_Problem details_
Every line of the following records that includes "MACE" should be copied.

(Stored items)
□ □ □

Crystal, Space group, System, Method, Remark, Enthalpy of formation [eV atom⁻¹], observed
ordered In₀.₅Al₀.₅Sb, No. 160, -, PET-MAD-S 1.6+D3(BJ) (machine-learned potential), -, -0.20, -
Ni₃CoGeSi₃, No. 6, -, DFT (PBE), doubtful: it includes the strain energy of another functional's geometry, -0.44, -
iron monosilicide, No. 221, -, DFT (PBEsol), -, -0.64, FeSi (P213): formation enthalpy = -19 kcal/mol (298 K)
barium aluminum niobate, No. 123, -, DFT (PBE), -, -2.86, -
InCdScO₄, No. 160, -, DFT (PBEsol), -, -2.11, -
AuAlSSe, Pmm2, -, PET-OMat-S+D3(BJ) (machine-learned potential), -, -0.31, -
kappa-AlCo₃C, No. 221, -, DFT (PBE), -, -0.26, -
VWSSe₃, -, 2D slab, PET-OMat-S (machine-learned potential), -, -0.70, -
PbPSe₃, -, 2D slab, BLYP, -, -0.36, -
SnGe₃HfSiN₈, No. 6, -, WC, doubtful: it includes the strain energy of another functional's geometry, -0.36, -
tantalum carbide, No. 194, started as wurtzite, r2SCAN+rVV10, -, -0.57, "TaC (NaCl type, Fm-3m): formation enthalpy = -34.2 kcal/mol (298 K)"
WTaS₄, No. 187, -, DFT-LDA, doubtful: it includes the strain energy of another functional's geometry, -1.11, -
AuAgSr₂As₂, No. 187, -, optB88-vdW, doubtful: it includes the strain energy of another functional's geometry, -0.93, -
tungsten(VI) oxide, No. 221, -, DFT (PBEsol), doubtful: it includes the strain energy of another functional's geometry, -2.16, formation enthalpy = -843 kJ/mol (ReO3 type)
MoTaSe₂Te₂, No. 156, -, r2SCAN+D3(BJ), -, -0.56, -
ordered Hf₀.₅Zr₀.₅O₂, No. 115, -, AM05, doubtful: it includes the strain energy of another functional's geometry, -3.53, -
Li6MnCl8, Fm-3m, -, DFT (PBE), -, -1.70, -
Si₂CGe, No. 156, -, PET-OMAD-S (machine-learned potential), -, 0.30, -
manganese ditelluride, No. 227, -, DFT (PBE), -, -0.22, MnTe2 (Pa-3): formation enthalpy = -125.6 kJ/mol
AlCa₂Sb, No. 38, -, DFT-LDA, -, -0.67, -
ordered Ge₀.₈₇₅Si₀.₁₂₅, No. 146, -, DFT (PBEsol), doubtful: it includes the strain energy of another functional's geometry, 0.12, -
TaZrSi₄, No. 22, -, DFT (PBE), -, -0.50, -
AlGe₂TaO₆, No. 123, -, MACE-MPA-0 (machine-learned potential), -, -2.11, -
NbMoO4, Cmmm, -, DFT (PBE), -, -2.20, -
Ni₂EuAs₂, No. 139, -, DFT (PBE), -, -0.75, -
Co₃VZr₂Si₃, No. 38, -, RPBE, doubtful: it includes the strain energy of another functional's geometry, -0.68, -
Al₃NiGd, No. 107, -, MACE-MPA-0 (machine-learned potential), -, -0.57, -
CrWN₂, No. 156, -, DFT (PBEsol), doubtful: it includes the strain energy of another functional's geometry, -0.43, -
Au₂BrF, No. 109, -, optB88-vdW, doubtful: it includes the strain energy of another functional's geometry, -0.45, -
WCdSr₂O₆, No. 44, -, r2SCAN+D3(BJ)-ATM, doubtful: it includes the strain energy of another functional's geometry, -2.60, -
GeTi5C5Sn, Cm, -, DFT (PBE), doubtful: it includes the strain energy of another functional's geometry, -0.17, -
HgZn7SeTe7, Pm, -, DFT (PBEsol), doubtful: it includes the strain energy of another functional's geometry, -0.37, -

First-principles data

ScLiSe2 (P-3m1, #164) / r²SCANh / calculated direct gap Eg,dir 2.955 eV
AlBiSe (P2_1/m, #11) / r²SCAN+rVV10 / calculated direct gap Eg,dir 0.957 eV
In4GaP3As2 (R3m, #160), +3% uniaxial strain along [11-20] / DFT-HSE06 / calculated direct gap Eg,dir 0.554 eV
Na3YP2O8 (C2/m, #12) / BLYP / calculated direct gap Eg,dir 5.050 eV
Ba3S2Se (P-3m1), on the lattice of Pb3S2Se / DFT-HSE06 / calculated direct gap Eg,dir 2.367 eV
TlInSeI6 (I-4, #82) / DFT-HSE06 / calculated direct gap Eg,dir 1.871 eV
MgSn2S2Se (Immm, #71), on the lattice of MgPb2S2Se / r²SCAN0 / calculated direct gap Eg,dir 1.944 eV
Ga2SeTe2 (Cc, #9), -0.5% biaxial strain in the (010) plane / DFT (LDA) / calculated direct gap Eg,dir 1.048 eV [experimental value: unstrained Ga2SeTe2 (defect zincblende with ordered vacancy planes, F-43m): band gap 1.22 eV (optical transmission and reflectance)]
In2AlGaP2Sb2 (Pm) / DFT-r2SCAN / calculated direct gap Eg,dir 0.424 eV
SrInGaSnO6 (R3, #146) / evGW0@r²SCAN / calculated direct gap Eg,dir 3.839 eV
SrGeNb2O8 (C2/m) / SOGGA11-X / calculated direct gap Eg,dir 8.062 eV
WMo2Se2Te4 (P-6m2, #187) / rVV10 / calculated direct gap Eg,dir 0.554 eV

Calculated properties

Crystal  Space group  System  Functional  Remark  Result
ZrSi₂C₃  P6₃mc, hexagonal  -  SevenNet-0 (machine-learned potential)  -  E_f -0.13 eV per atom
V₃Al₂N  P4₁32, cubic  +1% (001) biaxial strain  MACE-MPA-0 (machine-learned potential)  -  volume 12.4 Å³/atom
Mg₂STe  P3m1, trigonal  -  PET-OMat-S (machine-learned potential)  -  volume 28.3 Å³/atom
Ca₂LuTaO₆  P4/mmm, tetragonal  -  GGA-PBE  doubtful  CBM effective mass 0.47 m0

Computed values

We ran r2SCAN+U on a (0001) slab of B2 Mn1 O6 Sn1 (R3̄) (outermost layer half a plane of Mn, subsurface BO₃) and found that its Δz of surface Mn (positive away from the slab center) is -0.61 Å.

We ran r²SCAN on a (100) slab of Sb3 Zr5 (Pnma) (outermost layer Zr, subsurface Zr, 2 Sb, 2 Zr, Sb and 2 Zr) and found that its Δz of surface Zr (positive away from the slab center) is -0.25 Å.

We ran r²SCAN on the (10-10) surface of hexagonal ZrP (P63/mmc) (ending in P (out of Zr2P) over 2 Zr (out of Zr2P) and 2 P) and found that its Δz of surface P (positive away from the slab center) is -0.20 Å.

We ran r²SCAN on a (100) slab of Cl4 Mg1 Na2 (Pbam) (outermost layer Cl, subsurface Cl and Na) and found that its Δz of surface Cl (positive away from the slab center) is -0.11 Å.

{"compound": "Ga2O3 with an amorphous structure", "system": "O atom (bonded to 3 Ga; 2.68 Å from the defect) at interstitial H (charge -1; as H on metal; nearest metals Ga at 1.5 Å, Ga at 2.9 Å, Ga at 2.9 Å, Ga at 3.0 Å and Ga at 3.0 Å)", "method": "HSE06 on r²SCAN geometries", "remark": "such values missed their lab check; a learned potential made the glass; usually not the lowest form at this charge; includes a lasting rearrangement of the glass", "electric quadrupole coupling constant C_Q of the O-17 nucleus [MHz]": 5.80}
{"compound": "amorphous In-Ga oxide (In:Ga = 1:2)", "system": "O atom (bonded to 2 In and 1 Ga; 3.03 Å from the defect) at interstitial H (charge +1; as a hydroxyl; nearest metals Ga at 2.5 Å, In at 2.6 Å, In at 2.6 Å, In at 2.9 Å and In at 2.9 Å)", "method": "r2SCAN", "remark": "such values missed their lab check; a learned potential made the glass; includes a lasting rearrangement of the glass", "electric quadrupole coupling constant C_Q of the O-17 nucleus [MHz]": 4.75, "η (EFG)": 0.54}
tetragonal WHfO4 (P4/mmm), (101) surface plane, slab thickness = 8.7 Å by PBE => density of states within about 0.2 eV of the Fermi level 0.585 states/eV per atom
trigonal GaScS3 (P3m1) by PET-OMAD-S+D3(BJ) (machine-learned potential) => formation energy -1.4 eV/atom
fergusonite lutetium tantalate (C2/c), (010) surface plane, slab thickness = 16.3 Å by PBE => electron affinity 3.7 eV
rock-salt barium oxide (Fm-3m), (110) surface plane, slab thickness = 6.0 Å by PBE+D4 => ionization potential 2.5 eV [experiment: BaO (Fm-3m): ionisation energy = 5 eV (photoemission threshold)]
tetragonal rutile vanadium dioxide, (100) surface plane, slab thickness = 4.5 Å by PBE => work function 5.2 eV [experiment: VO2 (P21/c): work function = 4.81 eV]
GeSnO4 (P21/c), (001) surface, 10.3 Å film by PBE+D3 => electron affinity 6.1 eV
PbCdI4 (P2/m) by MS2 => electron effective mass 0.53 m_e
rhombohedral Ti3WC4 (R-3m), molybdenum at the titanium position (Mo(Ti)) (site 2 of 2), 1 of 12 replaced by r²SCAN (remark: doubtful: it includes the strain energy of another functional's geometry) => substitution energy 1.7 eV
DFT results

compound	space group	case	theory	remark	result
In3Ni2	P-3m1, no. 164	vanadium substitutional on Ni, 1 of 12 replaced	PBEsol	doubtful	total magnetic moment per cell 2.236 μB
normal spinel Al2MgO4	-	Hg substitutional on Al, 1 of 16 replaced	LC-ωPBE	-	total magnetic moment per cell 1 μB; maximum atom-resolved spin moment 0.259 μB
mullite-type Bi2Fe4O9	-	Cd substitutional on Bi, 1 of 4 replaced	r²SCAN	not the ground state	total magnetic moment per cell 39 μB; maximum atom-resolved spin moment 4.035 μB
BiF6Rh	R-3, no. 148	Ru substitutional on Rh, 1 of 4 replaced	r²SCAN	-	total magnetic moment per cell 1 μB; maximum atom-resolved spin moment 0.732 μB
SeV	Cmcm, no. 63	Nb substitutional on vanadium, 1 of 16 replaced	WC	-	total magnetic moment per cell 0.000 μB; maximum atom-resolved spin moment 2.395 μB
CuHgSI	Pna21	neutral Cu-on-S antisite, 32-atom cell	PBEsol	doubtful	total magnetic moment per cell 0.000 μB; maximum atom-resolved spin moment 0.000 μB
O6PtSr3Zn	R-3c, no. 167	Sb substitutional on Pt, 1 of 4 replaced	r²SCAN	-	total magnetic moment per cell 1 μB; maximum atom-resolved spin moment 0.285 μB
CsF6GaSn	P1, no. 1	neutral F monovacancy (site 1 of 6), simulation box of 27 atoms	PBEsol	-	total magnetic moment per cell 1 μB
CoInPt6	Pmmm, no. 47	Ru substitutional on Co, 1 of 4 replaced	PBEsol	doubtful	total magnetic moment per cell 2.883 μB
orthorhombic Ba2O4Si	Pnma, no. 62	H substitutional on O (site 2 of 3), 1 of 16 replaced	r²SCAN	-	total magnetic moment per cell 1 μB; maximum atom-resolved spin moment 0.059 μB
GeN4Si2	P21/m, no. 11	Ga substitutional on Si (site 2 of 2), 25% Ga doping	r²SCAN	-	total magnetic moment per cell 1 μB; maximum atom-resolved spin moment 0.267 μB
Ruddlesden-Popper Ba2O4Sn	-	P substitutional on O (next to 2 Sn), 1 of 20 replaced	r²SCAN	-	total magnetic moment per cell 1 μB; maximum atom-resolved spin moment 0.455 μB
Ba3NiO4	R-3c, no. 167	As substitutional on Ni, 1 of 4 replaced	r2SCAN+rVV10	-	total magnetic moment per cell 5 μB; maximum atom-resolved spin moment 1.303 μB
BiI6InNa2	R3, no. 146	Hf substitutional on Bi, 1 of 4 replaced	vdW-DF-C09	-	total magnetic moment per cell 0.998 μB; maximum atom-resolved spin moment 0.590 μB
CsInBr3	P-1	S substituting for Br (site 1 of 3), 1 in 18	r²SCAN	-	total magnetic moment per cell 1 μB; maximum atom-resolved spin moment 0.290 μB
Ba2CuF6	Cmce	neutral F vacancy (12-fold site), 36-atom cell	r²SCAN	-	total magnetic moment per cell 3 μB; maximum atom-resolved spin moment 0.633 μB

□ □ □

_Exercise solution_
AlGe₂TaO₆, No. 123, -, MACE-MPA-0 (machine-learned potential), -, -2.11, -
Al₃NiGd, No. 107, -, MACE-MPA-0 (machine-learned potential), -, -0.57, -
V₃Al₂N  P4₁32, cubic  +1% (001) biaxial strain  MACE-MPA-0 (machine-learned potential)  -  volume 12.4 Å³/atom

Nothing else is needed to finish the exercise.